With high hope for the future, no prediction in regard to it is ventured.
[context] The famous structural turn — the moment Lincoln stops narrating the war and starts interpreting it. He distributes responsibility for slavery to the whole nation, North included, treating the war as a reckoning rather than a contest of good men versus bad.
Both read the same Bible and pray to the same God, and each invokes His aid against the other.
[context] The theological heart of the speech, in which Lincoln frames the war as divine judgment that the country has earned and must endure to its bitter end. This is the line that turned a political address into something closer to scripture.
Yet, if God wills that it continue until all the wealth piled by the bondsman’s two hundred and fifty years of unrequited toil shall be sunk... So still it must be said “the judgments of the Lord are true and righteous altogether.”
[context] The closing — the most quoted lines, where Lincoln pivots from judgment to mercy and lays out the terms of reconstruction in a single sentence of extraordinary grace.
With malice toward none, with charity for all... Let us strive on to finish the work we are in, to bind up the nation’s wounds.
Why It Endures
The speech endures because Lincoln did the opposite of what the moment invited. A winner refused to crow. Its power comes from a deliberate structure: he opens flat and modest, narrows to the single cause of the war — slavery — that politicians of the era worked hard to avoid naming, then widens out into a sweeping claim of mutual guilt, and finally releases all that gathered weight into mercy.
Rhetorically, three devices carry it. First, balanced contrast — "Both read the same Bible," "neither party expected," "with malice toward none, with charity for all" — pairs of phrases that hold North and South in the same moral frame. Second, biblical register: the King James cadences lend the argument an authority no ordinary policy speech could claim.
Third, the withheld turn. Lincoln spends most of his words building tension about cause and judgment, then resolves it in one long, forgiving sentence. The unforgettable line — "with malice toward none" — lands harder precisely because everything before it was so severe.
What You Can Borrow
- Refuse the easy emotion. The crowd wanted triumph; Lincoln gave humility. When your audience expects you to take the obvious side, consider what a harder, more generous posture would do. It is almost always more memorable.
- Distribute responsibility instead of assigning blame. "Both read the same Bible" implicated everyone, which is why it disarmed rather than enraged.

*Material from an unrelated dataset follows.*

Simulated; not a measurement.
{"formula": "Ca2BiF", "space_group": "P2_1/c", "property": "point defect", "of": {"defect": "Bi vacancy"}, "method": {"name": "HSE06 supercell at one k-point, with the atoms held where r²SCAN+rVV10 left them after a search in PBEsol, and corrected for its size", "program": "VASP 6.6.1, with our DFT code for the band gap and the permittivities, and pydefect 0.10.1 for the correction", "known_error": "Seven anion vacancies' levels were 0.5 eV from measured ones on average."}, "notes": ["Charges from +3 to −1 were calculated, in a supercell of 48 atoms whose images lie 9.7 Å apart. There, at one mean-value k-point, away from Γ, VASP relaxed eleven defect structures with PBEsol, and then, with r²SCAN+rVV10, the best at each charge that the defect held. A relaxation stops, often at its first step in the second functional, once it is predicted to gain under 4 meV more in the first or 8 meV in the second, and that gain is counted. One that runs out of steps may have up to 50 meV left. The size correction (after Kumagai and Oba) uses a static permittivity of 13 to 29 by axis.", "The remaining notes are on the crystal's structure and ground state.", "Without spin–orbit coupling, the gap in r²SCAN+rVV10 of a compound of Pb, Bi or Po can be far wider than the real one, as it is in PbTe and Bi₂Te₃.", "With spin–orbit coupling a gap in r²SCAN+rVV10 is usually too narrow, so it needn't be nearer the real one than the gap without."], "structure": {"cell": {"a": 9.001, "b": 6.67, "c": 7.064, "beta": 101.91}, "sites": [["Ca", "4e", 0.0428, 0.2398, 0.3807], ["Ca", "4e", 0.3574, 0.5064, 0.2185], ["Bi", "4e", 0.2821, 0.5113, 0.688], ["F", "4e", 0.0993, 0.0449, 0.6561]], "relaxed_in": "r²SCAN+rVV10", "starting_structure": "a calculated one from the Alexandria database"}, "values": {"host_band_gap_eV": 1.56}, "ground_state": {"method": "r²SCAN+rVV10", "program": "our DFT code", "energy_above_hull_meV_per_atom": 18, "magnetic_order": "none"}, "notes_on_the_results": {"notes": ["VASP then ran HSE06 on five of the defect's structures and on the perfect cell, with the atoms held. Those are the states that were stable in r²SCAN or might become so, and the hybrid hasn't tested any other charge. The valence-band top is the perfect cell's highest level, moved by r²SCAN's step from its k-point to the true top, and the gap of 1.6 eV is HSE06's by our DFT code. These values leave out spin–orbit coupling, which narrows the ground state's gap by 0.42 eV.", "As the Fermi level rises through the gap, the defect's charge goes from +2 to +1, then 0. (+2/+1) lies 0.51 eV above the valence-band top and 1.05 eV below the conduction-band bottom. (+1/0) lies 1.53 eV above the valence-band top and 0.03 eV below the conduction-band bottom. No negative state was found to be stable in the gap (though the crossing (0/−1) lies only 0.28 eV inside the conduction band).", "Counting from the valence-band top, the study from r²SCAN+rVV10's energies, in the same gap, has (+2/+1) at 0.44 eV; (+1/0) at 1.30 eV.", "At a charge of +2, with one unpaired electron and 52% of the atoms' spin on two Bi and four Ca, its 8 nearest Ca (at first 3.18 to 3.67 Å away) move by up to 0.4 Å outwards, and its 3 nearest F (at first 3.50 to 3.82 Å away) move about 0.1 Å inwards. At a charge of +1, its 8 nearest Ca (at first 3.18 to 3.67 Å away) move by up to 0.3 Å outwards and 0.1 Å inwards, and its 3 nearest F (at first 3.50 to 3.82 Å away) move about 0.05 Å inwards. At a charge of 0, with one unpaired electron and 41% of the atoms' spin on three Ca, its 8 nearest Ca (at first 3.18 to 3.67 Å away) move by up to 0.2 Å outwards and 0.1 Å inwards, and its 3 nearest F (at first 3.50 to 3.82 Å away) move about 0.05 Å inwards."]}, "run_times": {"this_property": ["Our DFT code, r²SCAN single point (16 atoms, 24 k-points): 14 s on 4 vCPUs (AMD EPYC).", "Our DFT code, r²SCAN single point (16 atoms, 90 k-points): 11 s on 16 vCPUs (AMD EPYC).", "Our DFT code, r²SCAN single point with band energies (16 atoms, 24 k-points, bands at 74 k-points): 17 s on 16 vCPUs (AMD EPYC).", "Our DFT code, r²SCAN single point with band energies, 3 runs (16 atoms): from 17 s (24 k-points, bands at 10 k-points) to 24 s (24 k-points, bands at 22 k-points) on 4 vCPUs (AMD EPYC), summing to 62 s.", "Our DFT code, HSE06 single point with band energies (16 atoms, 40 k-points, bands at 2 k-points): 2.1 min on 32 vCPUs (AMD EPYC).", "Our DFT code, r²SCAN DFPT Γ-point phonons, permittivity and Born charges with their ground state (16 atoms, 36 k-points, 100-point k-mesh for the density and further k-points of its own for the field's response): 2.0 min on 16 vCPUs (AMD EPYC).", "pydefect, finite-size charge corrections, 17 runs: 2 to 3 s each on 4 vCPUs, summing to 41 s.", "Its runs, timed or not, include those on the perfect crystal, and the semilocal search for the defect's structures."]}}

If you must address a conflict, find the shared cause before you name the fault.
- Build with balanced pairs. Antithesis — two phrases set against each other — is the most portable device here. "With malice toward none, with charity for all" is two beats your ear cannot forget. Write your one key idea as a pair.
- Earn your closing line. The mercy at the end works because the judgment before it was unflinching. Don't open with your warmest sentiment; build to it.
- Say the thing others avoid. Lincoln named slavery as the cause plainly. Naming the real subject, calmly, gives a speaker more authority than any flourish.
- Be short. Seven hundred words outlasted ten thousand longer speeches. Cut until only the load-bearing sentences remain.
Bottom Line
Lincoln’s Second Inaugural is the model for any speech given at a moment of victory, grief, or division: lower your voice, share the blame, and end on mercy. Its lesson is that restraint, not force, is what people remember.